Running these integrations -- For loop vs. Map

How do the methods compare?



In [4]:

    
%%time
## Serial example

for x_0 in x_0s:
    integrate(x_0)









    



CPU times: user 11 s, sys: 38.5 ms, total: 11 s
Wall time: 11 s



In [5]:

    
%%time
## Serial example

if sys.version_info[0] is 3:
    # Python 3
    result = list(map(integrate, x_0s)) # Force non-lazy evaluation
else:
    # Python != 3
    result = map(integrate, x_0s)









    



CPU times: user 11.1 s, sys: 33.4 ms, total: 11.1 s
Wall time: 11.2 s

A little better, but not by much... (Map becomes more useful for large datasets, which return a large set of results)

Let's try in parallel

First, check how many cores are available



In [6]:

    
print(multiprocessing.cpu_count())

Now use the multiprocessing.Pool version of map



In [7]:

    
%%time
## Parallel example

pool = multiprocessing.Pool(2) # initialize thread pool N threads
pool.map(integrate, x_0s)









    



CPU times: user 10.4 ms, sys: 7.85 ms, total: 18.2 ms
Wall time: 6.03 s



In [8]:

    
%%time
## Parallel example

pool = multiprocessing.Pool(4) # initialize thread pool N threads
pool.map(integrate, x_0s)









    



CPU times: user 11 ms, sys: 11.5 ms, total: 22.5 ms
Wall time: 5.13 s



In [9]:

    
%%time
## Parallel example

pool = multiprocessing.Pool(8) # initialize thread pool N threads
pool.map(integrate, x_0s)









    



CPU times: user 17.8 ms, sys: 19.6 ms, total: 37.4 ms
Wall time: 5.26 s



In [10]:

    
%%time
## Parallel example

pool = multiprocessing.Pool(32) # initialize thread pool N threads
pool.map(integrate, x_0s)









    



CPU times: user 41.8 ms, sys: 64 ms, total: 106 ms
Wall time: 5.09 s

What does this show?

First, we had to make very few changes to our code. It can be easy to improve existing projects.

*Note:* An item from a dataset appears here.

## cubic Pd2Si [#225]
GGA-PBEsol results
remark: doubtful
density of states within about 0.2 eV of the Fermi level: 0.580 states/eV per atom
mean Fermi velocity: 5.597 10⁵ m/s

Also, we see that pool.map is much faster than the normal map, and that as we use more threads, things speed up. But there's a limit. If our computer only has 4 cores available, creating more than 4 threads isn't very useful. In some cases it can actually add administrative overhead, while not adding any computing power.

Beyond simple maps

Using pool.map requires that you use exactly the same function on each input, without any keywords. Often times we want a bit more flexibility.

apply_async allows us to explicitly pass arbitrary inputs to arbitrary functions. This can be cumbersome, but what you lose in elegance, you gain in flexibility.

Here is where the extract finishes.